A bank can end its relationship with a customer at any time, just as a customer can move to another bank at any time. A customer may move because a competitor offers a better deal or because the relationship with the bank is unsatisfactory or has broken down. A bank may decide to close a customer’s account because of how that person has been operating it, or because of regulatory requirements, or because the bank also feels the relationship has broken down. Banks are under no obligation to continue doing business with a person or company, but they should not close an account without good reason.

The process

Generally, a bank should not close your account without giving reasonable notice, which typically means giving you enough time to make alternative banking arrangements. Usually we would view "reasonable" as at least 14 days' notice.

In some limited circumstances, however, a bank can close your account without giving you any notice. These may include:

  • if a bank is complying with a court order
  • if you have fraudulent activity related to your account
  • if you have breached the bank’s terms and conditions
  • if you have acted abusively towards bank staff.

A bank does not have to explain why it is closing a customer's account, although in most cases banks follow good practice and give a reason. This gives the customer an opportunity to respond if the bank has misunderstood the facts of a situation or made a mistake.

A bank must return all the money in a customer's account at the time it closes the account, less any interest or fees that apply.
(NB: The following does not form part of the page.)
Calculated properties

At the DFT-r2SCAN level, the (104) face of tetragonal PrRh2Ge2 (I4/mmm, #139) shows a surface energy of 1.33 J/m². At the r2SCAN+rVV10 level, P4/mbm Hf3Si2(110) on R-3m RbPrSe2(10-14) shows a shortest distance across of 2.62 Å and an interface dipole of 1.52 eV. At the r2SCAN+rVV10 level, tetragonal Sr4P2O(001)/orthorhombic Si2CN4(100) shows a work of separation of 1.29 J/m², a shortest distance across of 2.27 Å and an interface dipole of -1.63 eV. According to r2SCAN+rVV10, antifluorite K2Te(110)/cubic CsCl(110) has a work of separation of 0.447 J/m², a shortest distance across of 3.29 Å and an interface dipole of 0.987 eV. At the r2SCAN with HSE06 band edges level, PdGe on SiGe(001) shows an electron barrier of 0.878 eV and a hole barrier of 0.156 eV. At the r2SCAN+rVV10 level, Fm-3m YB12(111) on Fd-3m HfMo2(111), fit 2 shows a work of separation of 8.36 J/m², a shortest distance across of 2.35 Å and a contact potential of 2.27 eV. At the r2SCAN+rVV10 with HSE06 band edges level, P63/mmc MoS2(0001) on R-3m Sb2Te3(0001) shows a valence offset (film less substrate) of -0.876 eV and a conduction offset (film less substrate) of 0.359 eV. At the r2SCAN+rVV10 level, Cmcm DyCl3(010) on P21/m Bi2In4S9(100) shows a work of separation of 0.165 J/m², a shortest distance across of 3.51 Å and an interface dipole of -0.359 eV. At the r2SCAN+rVV10 level, orthorhombic CaMnO3(010)/tetragonal WO3(001) shows a work of separation of 0.615 J/m², a shortest distance across of 1.95 Å and an interface dipole of 0.288 eV. According to r2SCAN+rVV10 with HSE06 band edges, a film of orthorhombic ScGe(001) on wurtzite-derived Zn2PN3(100) (remark: this method failed a lab check: a barrier's change between two metals on one substrate) has an electron barrier of 2.11 eV and a hole barrier of 2.10 eV. According to r2SCAN+rVV10, cubic CdTe(110)/antifluorite Na2O(110), lattice match 2 has a work of separation of 0.544 J/m², a shortest distance across of 2.15 Å and an interface dipole of 1.61 eV. At the r2SCAN+rVV10 level, bcc Na(110)/C40 TaGe2(10-10) shows a work of separation of 1.46 J/m², a shortest distance across of 2.84 Å and a contact potential of -1.77 eV. According to HSE06+SOC, the In0.125Ga0.875As/In0.75Al0.25As0.3125P0.6875 heterojunction, (001) orientation, at the in-plane lattice constant of InP has an electron barrier from the first layer into the second of 0.370 eV, a hole barrier from the first layer into the second of 0.520 eV, a theoretical first layer's gap of 0.616 eV and a theoretical second layer's gap of 1.51 eV. According to r2SCAN+rVV10, hexagonal Ba4Ta2O9(0001)/hexagonal AlN(0001)A has a work of separation of 1.77 J/m², a shortest distance across of 1.87 Å and an interface dipole of -3.28 eV. According to HSE06+SOC, the GaAs0.25Sb0.75/In0.3125Al0.125Ga0.5625As0.5Sb0.5 heterojunction, (001) orientation, at the in-plane lattice constant of GaSb has an electron barrier from the first layer into the second of -0.0755 eV, a hole barrier from the first layer into the second of 0.181 eV, a theoretical first layer's gap of 0.325 eV and a theoretical second layer's gap of 0.431 eV. At the r2SCAN+rVV10 with HSE06 band edges level, tetragonal Ba4As2O(001) grown on orthorhombic Si2CN4(100) shows a valence offset (film less substrate) of 2.85 eV and a conduction offset (film less substrate) of -1.79 eV.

A bank normally does this by sending a cheque to the last known address.

How we look at closure complaints

Complaints about a bank closing an account usually involve a customer challenging the bank’s reasons for doing so. Two of the most common reasons why a bank closes an account are:

  • the customer has used the account inappropriately – for example, the account is continually going into unarranged overdraft
  • the customer has abused a staff member in some way, either verbally or physically.

In the first situation, it can be costly for a bank to monitor an account that is in overdraft. Therefore, a bank may decide that it does not wish to continue to offer this facility to a customer.
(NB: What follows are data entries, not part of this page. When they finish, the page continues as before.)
Computed values

## cubic TiNiSb [F-43m]
rSCAN results
average volume per atom: 17.2 Å³ per atom
observed: volume 16.87 Å³/atom (diffraction)

## Hf3ZrSe8, sheet, +6% uniaxial strain along a shortest lattice vector, other dimensions held
PET-MAD-S 1.6 (machine-learned potential) results
strain-induced change in total energy: 27.30 meV atom⁻¹
uniaxial stress as force per unit width (positive for tension): 3.395 N/m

First-principles data

When Zn2NiCo (P4/mmm, #123) is calculated with r2SCAN+rVV10, the calculated band gap is 0.0 eV.
When AuPt2Ti3 (P4/mmm, #123) is calculated with HSE06, the calculated band gap is 0.0 eV.
When MnPtF6 (R-3) (+3% uniaxial strain along [11-20], other dimensions held) is calculated with HSE06, the calculated band gap is 3.7 eV.
When Mo2ScB4 (Immm, #71) is calculated with BEEF-vdW, the calculated band gap is 0.0 eV.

In the second situation, a bank has a duty as a good employer to protect its staff from abuse and violence. In these circumstances, we would expect a senior member of the bank who was not subjected to the abuse to make the decision to close the account.

Most people who complain to us about their account being closed want us to either stop the bank from closing their account or to get the bank to reopen their account. However, although we can award compensation for direct loss or inconvenience if we find some wrongdoing in the way the bank closed the account, we cannot require a bank to stop the closure of an account or reopen one.

If a complaint is solely about a bank's decision to close an account, and there are no concerns about how it was done (such as if the bank failed to give adequate notice), then it is unlikely we will investigate.

A bank may also need to consider closing accounts if it is unable to meet regulatory requirements, such as anti-money laundering legislation (see our AML Quick Guide) or international tax compliance regulations (more information is available here).  Banks are required to collect certain information about customers and others involved with an account.  Such information may include the customer’s identity, place of residence, tax residence status and source of money credited to accounts.  If the information is not received, the bank may cease doing business with a customer.

Your account may be closed without notice if it has been used inappropriately or if your conduct towards a staff member is abusive.